Spacecraft Launched by NASA, ESA Sends Back the Closest-ever Images of the Sun

Some photos were taken from 26 million miles away.

The European Space Agency (ESA) and NASA released the closest images of the sun ever taken on Thursday.

Captured by the Solar Orbiter, a spacecraft launched in collaboration by both agencies in February, these images could be the first step towards understanding the mysteries of the center of our solar system.The first images sent back to Earth were taken at a distance of about 48 million miles away from the sun.

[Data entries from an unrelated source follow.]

molybdenum sesquisulfide in No. 11, +1.5% uniaxial strain along [010] | GFN1-xTB (tight binding) (remark: doubtful: it relaxed to a cell whose proportions differ from the given one's by over 8%) | volume: 19 Å³/atom [observed: unstrained Mo2S3 (P21/m): volume 16.48 Å³/atom (diffraction)]
GeBi2Se2Te2 in R-3m, at 4 GPa | HSE06 | calculated band gap: 0.0 eV
Pt7Al in Fm-3m, on the lattice of Hg7Al | LDA | density of states within about 0.2 eV of the Fermi level: 2.257 states/eV per atom
Cd5SSeTe3 in Cm | r2SCAN | hole mass (harmonic mean over directions): 0.439 m_e
Ga2PAs in No. 123, on the lattice of In2PAs | rVV10 (remark: doubtful) | density of states within about 0.2 eV of the Fermi level: 0.644 states/eV per atom
Cu6ZnO8 in Fm-3m | OFR2 (remark: doubtful: it includes the strain energy of another functional's geometry) | formation energy: -0.8 eV/atom
CsScTe2O8 in No. 164 | GAM | volume: 21 Å³/atom
NiCo3Rh8Mo4 in No. 8 | MACE-MPA-0 (machine-learned potential) | volume: 14 Å³/atom
Hf2Nb3MoN6 in Amm2, -3% biaxial strain in the (001) plane | r2SCAN+SOC | density of states within about 0.4 eV of the Fermi level: 0.334 states/eV per atom
ZrSi in Cmmm, on the lattice of TiSi | r2SCAN | mean distance to the nearest neighbour: 2.630 Å | mean distance from the Zr site to its 12 nearest neighbours: 2.740 Å
Mn2GeCl6 in C2/m, spins 90° spiral | optB86b-vdW+U | largest spin moment on one atom: 4.641 μB | energy relative to the parallel start: -0.367 meV per Mn atom
InAl3Ga4As6Sb2 in No. 8, +2.4% uniaxial strain along [100] | r2SCANh | calculated band gap: 1.0 eV
AlRh3Gd2 in No. 166, at 2.5 GPa | PBEsol | volume: 17 Å³/atom
BiNa2Rb in No. 59 | TASK | electron effective mass: 0.19 m_e
MgHg3Se2Te2 in No. 160 | SCAN0 | calculated smallest direct gap: 0.736 eV
L11 CuPt in No. 166, +1.6% biaxial strain in the (10-10) plane, other dimensions held | PET-OMAD-S (machine-learned potential) | energy relative to the unstrained cell: 9.434 meV/atom | mean in-plane stress, positive in tension: 6.713 GPa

DFT results

A N_O center (next to 2 W) in orthorhombic WRuO5 in Amm2 (5% N doping) was studied in PBE, where its density of states within about 0.4 eV of the Fermi level equals 0.275 states/eV per atom.

Within PBE, tetragonal LaZn2CAs in P4mm (remark: doubtful) is found to have a density of states within about 0.4 eV of the Fermi level of 0.135 states/eV per atom.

Computed values

MgZnHgCl₆ (Cm) by DFT (LDA) (remark: doubtful: it includes the strain energy of another functional's geometry) -> energy of mixing from MgHg2Cl6 and MgZn2Cl6 in the C2/m structure 8.469 meV/atom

Pn-3m SiC2N4(100) on P6222 CrSi2(10-10) was studied in r²SCAN+rVV10, where its shortest film–substrate distance equals 1.83 Å.
Within r²SCAN+rVV10 with HSE06 band edges, Fd-3m Co3O4(111) on Cmc21 Si2N2O(100) is found to have a valence band discontinuity ΔEv (positive if higher in Co3O4) of 1.99 eV and a conduction band discontinuity ΔEc (positive if higher in Co3O4) of -1.46 eV.
Within a dielectric-dependent hybrid + spin-orbit coupling, the Sr0.5Pb0.5GeO3–NaTa0.5Nb0.5O3 heterointerface, pseudomorphic on Sr0.5Pb0.5GeO3(001) (remark: this method failed a lab check: barrier for electrons) is found to have a conduction band discontinuity ΔEc (positive if higher in NaTa0.5Nb0.5O3) of 1.49 eV.
Within r²SCAN+rVV10 with HSE06 band edges, I4/mmm Ba2SnO4(001) on P42/mnm TiO2(100) is found to have a valence band discontinuity ΔEv (positive if higher in Ba2SnO4) of 1.97 eV and a conduction band discontinuity ΔEc (positive if higher in Ba2SnO4) of 3.01 eV.
Within r²SCAN+rVV10 with HSE06 band edges, a vertical HfSeS/In2Se3-oct heterostructure of monolayers is found to have a conduction band discontinuity ΔEc (positive if higher in HfSeS) of 0.657 eV.
Within r²SCAN+rVV10, cubic Pt(111) deposited on monoclinic MnPS3(001) is found to have a shortest film–substrate distance of 2.25 Å and an interface dipole potential of 0.922 eV.
Ge/Si0.4375Ge0.4375Sn0.125 on Ge(001) was studied in HSE06 + spin-orbit coupling, where its conduction band discontinuity ΔEc (positive if higher in Si0.4375Ge0.4375Sn0.125) equals -0.0895 eV, its valence band discontinuity ΔEv (positive if higher in Ge) equals 0.144 eV, its calculated energy gap of Ge equals 0.716 eV and its calculated energy gap of Si0.4375Ge0.4375Sn0.125 equals 0.770 eV.
Within r²SCAN+rVV10, orthorhombic GeSe(001) deposited on monoclinic Cu2GeSe3(010) is found to have an interfacial work of separation of 0.451 J m⁻², a shortest film–substrate distance of 2.40 Å and an interface dipole potential of 0.0285 eV.
Within r²SCAN+rVV10 with HSE06 band edges, the orthorhombic ZrO2(100)/rhombohedral Sb2Te3(0001) heterojunction is found to have a valence band discontinuity ΔEv (positive if higher in ZrO2) of -3.05 eV and a conduction band discontinuity ΔEc (positive if higher in ZrO2) of 2.24 eV.
NaTaO3(001) with a Rh(111) overlayer was studied in r²SCAN+rVV10, where its vertical distance across the interface equals 1.65 Å.
Within r²SCAN+rVV10, tetragonal InGaP2(112) [zincblende (110)] deposited on cubic BaSnO3(110), coincidence cell 3 is found to have an interfacial work of separation of 1.37 J m⁻², a shortest film–substrate distance of 1.94 Å and an interface dipole potential of 0.989 eV.
the ZnO–CdZnO (12.5% Cd) heterointerface, pseudomorphic on GaN(10−10) was studied in HSE06 + spin-orbit coupling (remark: this method failed a lab check: barrier for holes), where its valence band discontinuity ΔEv (positive if higher in ZnO) equals -0.0555 eV.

As it journeys through space, the orbiter passes Mercury, reaching a distance of about 26 million miles away from the sun. (For comparison, the Earth is about 93 million miles away.)

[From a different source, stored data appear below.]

RbKPdBr4 [Pmmm] was studied in HSE06, where its distance from potassium to the furthest atom in its first coordination sphere equals 3.471 angstrom.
{"compound": "GaInO₄Zn", "space_group": "#160", "system": "neutral oxygen vacancy (next to 1 Ga), biaxial ε_∥ = +0.8%, (0001) plane in the ordered lattice's basis, cell size 28 atoms, μ_i at pure-element values", "method": "r²SCAN", "formation energy [eV]": 4.86}
{"compound": "In3GaTeSe3", "space_group": "P3m1", "system": "Br substituting for Te, 1 in 4", "method": "revPBE+D3(BJ)", "remark": "doubtful: it includes the strain energy of another functional's geometry", "substitution energy [eV]": -0.39}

Simulation summary

According to r²SCAN+rVV10, without spin-orbit coupling, over all directions, Cd₂TeSe (P4̄m2, tetragonal) has an electron effective mass of 0.10 electron masses.
At the r²SCAN+rVV10 with HSE06 band edges level, a Ni(001) coating on tetragonal zirconia-type HfO₂(001) shows an electron barrier of 1.86 eV. As measured, Ni on HfO2 has a Schottky barrier for electrons of 3.4 eV (ALD film on (100) Si, internal photoemission).
At the r²SCAN+rVV10 with HSE06 band edges level, Ga₂Te₅(121) (I4/m) deposited on Ga₂O₃(100) (C2/m) shows a valence offset (film less substrate) of 2.70 eV and a conduction offset (film less substrate) of 0.0282 eV.
At the r²SCAN+rVV10 with HSE06 band edges level, Pm-3m NiAl(110) on Fm-3m Rb2Te(110), fit 2 (remark: this method failed a lab check: a barrier's change between two metals on one substrate) shows an electron barrier of 0.701 eV and a hole barrier of 1.82 eV.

[r2SCANh] ZrVO4 (P2/c): largest atom-resolved magnetic moment = 0.76 μB, spontaneous magnetization = 0.00 T, energy gain of the FM state over the most stable alternative spin configuration = -2 meV per magnetic atom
Calculated properties

- O4PdPtRb2 (space group Amm2), (100) in-plane biaxial strain of +2.4%: r2SCAN volume 22 Å³ per atom
- Cu4Ti3 (space group I4/mmm): EAM (force field) volume 14 Å³ per atom [experiment: volume 13.86 Å³/atom (diffraction)]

crystal  space group  measured  functional  result
ordered CsSr₀.₅Ca₀.₅Bi  Pccm, #49  -  GGA-PBE  calculated least direct gap 0.83 eV
Cu₃KNa₂Te₃  P6₃/mmc, #194  -  HSE06  calculated least direct gap 1.72 eV
BaFMnSb  P4/nmm, #129  ordered moment 3.66 μB (tetragonal ZrCuSiAs-type, for Mn, 4 K, neutron powder diffraction)  r²SCAN  largest atomic moment 4.19 μB; magnetisation 0.00 T; lead of parallel spins over the best other order -318 meV per magnetic atom
Na2CdS2  P3221  -  HSE06  calculated band gap 2.66 eV
Li3Lu2As3  R-3m  -  r2SCAN+rVV10  bulk modulus 69 GPa
ordered Hf₀.₅Zr₀.₅O₂  R-3m, #166  -  r²SCAN  volume 10.9 Å³/atom
Be₂LiO₃Rb  Cmcm, #63  -  r2SCAN+rVV10  density 2.49 g/cm³; energy above competing phases 81 meV/atom; cohesive energy 5.06 eV/atom
InMn₂Pd₄Sb  P4/mmm, #123  -  r²SCAN  shear modulus 29 GPa; Young's modulus 81 GPa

DFT results

AuRhO2 [No. 166] by PBEsol (remark: without LO-TO splitting) => highest optical phonon frequency at Γ 639 cm-1
carbon diselenide (CSe2) [No. 64], at 4 GPa by r2SCAN+D4 => volume per atom 22 Å³/atom
lithium (Li) [No. 139] by LDA => volume per atom 19 Å³/atom [measured: Li (Im-3m): volume = 21.61 Å³/atom (293 K, diffraction)]
Si5C [No. 10] by r2SCAN => near-Fermi-level density of states (DOS, window half-width ≈ 0.4 eV) 0.082 states/eV per atom
Sc2RuNi [No. 123] by PBEsol+DMFT => calculated energy band gap 0.0 eV
B2 ruthenium aluminide, +4.5% shear strain between [001] and [110] by AM05 => near-Fermi-level density of states (DOS, window half-width ≈ 0.2 eV) 0.768 states/eV per atom, Fermi velocity averaged over the Fermi surface 5.675 10⁵ m/s, E_strain 11.97 meV/atom, shearing stress (τ) 6.513 GPa
Cr6IrRh [No. 200], +1% biaxial strain in the (001) plane by PBEsol => near-Fermi-level density of states (DOS, window half-width ≈ 0.2 eV) 1.549 states/eV per atom, E_strain 3.757 meV/atom, average in-plane normal stress (+ tensile, − compressive) 5.052 GPa
stannite CuMn2InSe4 by PBEsol+U => net magnetic moment μ 0.0 μB per atom
Ga2Al2PSb3 [No. 1], P1 order with 50% unlike pairs by B3LYP => calculated energy band gap 1.9 eV
Cu2SiTe3 [No. 9] by PET-MAD-S 1.6 (machine-learned potential) => volume per atom 26 Å³/atom
La2NiHfO6 [No. 148] by HSE06 (remark: not the ground state) => volume per atom 13 Å³/atom
Ag5PO4F2 [No. 38], +1.5% uniaxial strain along [100] by PBEsol => volume per atom 14 Å³/atom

As the orbiter moves closer towards the sun, the images sent back to Earth will become more sharp and clear, revealing more previously unknown features of the sun.

“The first images are exceeding our expectations,” Daniel Müller, Solar Orbiter Project Scientist at ESA, said in a statement. “We can already see hints of very interesting phenomena that we have not been able to observe in detail before. This makes us confident that Solar Orbiter will help us answer profound open questions about the Sun.”

For the next year or so, the orbiter will be in its “cruise phase” to reach its destination. Its “science phase” is expected to begin in late 2021. Images and data collected in this time will be used to study the sun’s corona, which could then help scientists understand solar winds.

“These amazing images will help scientists piece together the Sun’s atmospheric layers, which is important for understanding how it drives space weather near the Earth and throughout the solar system,” Holly Gilbert, NASA project scientist for the mission, said in a statement.

Sun captured by Solar Orbiter
Courtesy of the ESA

Scientists are specifically looking at the sun’s electromagnetic field and the solar winds they emit. When solar storms occur, they can disrupt electrical equipment on Earth. But scientists don’t yet understand how they are formed or how they evolve. The photographs could help put together a data set that would one day allow scientists to predict solar storms, their behavior and their effects, much like other meteorological phenomena.

The first images have revealed patterns on the sun that scientists are calling “ghosts” or “campfires.”

These phenomena “are little relatives of the solar flares,” David Berghmans of the Royal Observatory of Belgium (ROB) explained. But they are not too little. The “campfires” are estimated to be “about the size of a European country,” Berghmans said during a press conference when the photos were released.

The smaller flares have proven to be the first of the new discoveries by the Solar Orbiter and scientists believe that more mysteries will be revealed over the coming years. The spacecraft is slated to be in orbit for 10 years.